HKICPA study finds full-time qualified accountants and female directors under-represented in corporate boards
The Hong Kong Institute of Certified Public Accountants (HKICPA) recently announced the result of Best Corporate Governance & ESG Awards 2022 to recognise organizations that have achieved outstanding performances in both corporate governance (CG) and ESG practices and reporting.
As a pioneer of advocating best practices of these two topical areas, the Institute has conducted a board diversity research among the local listed companies, gauging a snapshot of the current status of boards in terms of certain key areas of diversity. The study covers 1,844 December-year-end listed companies in Hong Kong, focusing on their board size and diversity in terms of gender, age, and professional accounting qualifications, and the prevalence of long-serving directors.

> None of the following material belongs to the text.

[DFT-r2SCAN] amorphous gallium zinc oxide with an atomic Ga:Zn ratio of 2:1, Ga atom (neighbours O at 1.91, 1.91, 1.95, 1.98 and 2.04 Å; H at 1.91 Å; nearest metal Ga at 2.79 Å; 1.91 Å from the defect) at interstitial H (charge 0; as H on metal; nearest metals Zn at 1.7 Å, Ga at 1.9 Å, Ga at 2.6 Å, Zn at 2.8 Å and Ga at 3.4 Å) (remark: a learned potential made the glass; the structure isn't a minimum in HSE06; this form is never the stable one in HSE06): site-projected s spin magnetisation (PAW sphere) = -0.007 electrons, p-orbital spin population in the atom's PAW sphere = 0.000 electrons, d-orbital spin population in the atom's PAW sphere = 0.018 electrons
[rev-vdW-DF2//r²SCAN+rVV10] α-Al2O3 (0001), clean surface, ligand transfer O* + COCl2 → O-COCl* + Cl*, which hands Cl to a top Al atom (originally bonded to 3 O), 1.37 nm² cell (remark: not checked against measurements; the barrier may be largely the molecule's release from another site): forward activation barrier starting from the adsorbed reactant = 0.63 eV, transition-state energy vs. reactants at infinite separation = -0.22 eV, energy barrier for the back reaction = 2.09 eV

Amongst other findings, the result shows that around 20% of the companies have a qualified accountant (“QA”) on the board who is an executive director (“ED”), i.e. a full-time employee. In other words, 80% of listed companies do not have a full-time accountant sitting on the board, despite the increasing complexity of financial and sustainability reporting. Most boards have a QA, but that person is likely to be an independent non-executive director (INED), or Non-Executive Director (NED). Given their part-time nature and the range of responsibilities that INEDs need to take up, and their generally low level of remuneration, there could potentially be an expectation gap as to their level of contribution to the preparation of the financial statements and sustainability reports.
In the past, there was a requirement specifying that under the Listing Rules, both the Main Board and the Growth Enterprise Market, to have a QA as a member of the senior management and preferably on the board, but such the requirement was removed in 2009. At the time, there was concern about this decision due to its potentially negative impact on overall CG.
“With continuous advancements in international sustainability standards and the need for businesses to price in sustainability-related risks and opportunities, among other things, the situation is likely to become increasingly high risk,” explains Loretta Fong CPA, HKICPA President and chair of the judging panel of the Institute’s Awards. “The company needs senior in-house expertise to take up the role. Therefore, the HKICPA would urge the government and regulators to consider introducing a requirement for a QA under the Listing Rules, similar to the previous requirement”, Fong adds.
On top of the above, results show that female board members accounted for only 14.3% of all directors, which is well below of the international benchmark of 30%. In fact, more than 30% of the companies in the study had no women at all on their boards.
“With single gender boards being required to appoint a director of a different gender no later than 31 December 2024, and no new listings of companies with single gender boards after July 2022, the Institute expects the percentage of the female board members to rise in the coming few years,” says Patrick Rozario, Chairman of the HKICPA’s Awards Review Panel. “Nevertheless, it is likely to stay below 20%, given the slow pace of change generally in appointing women on boards in Hong Kong,”
Loren Tang, Chairman of the Awards’ Organizing Committee, said the advantage of women being included in board discussions and decisions is the development of greater sensitivity to other stakeholders, in addition to equity investors.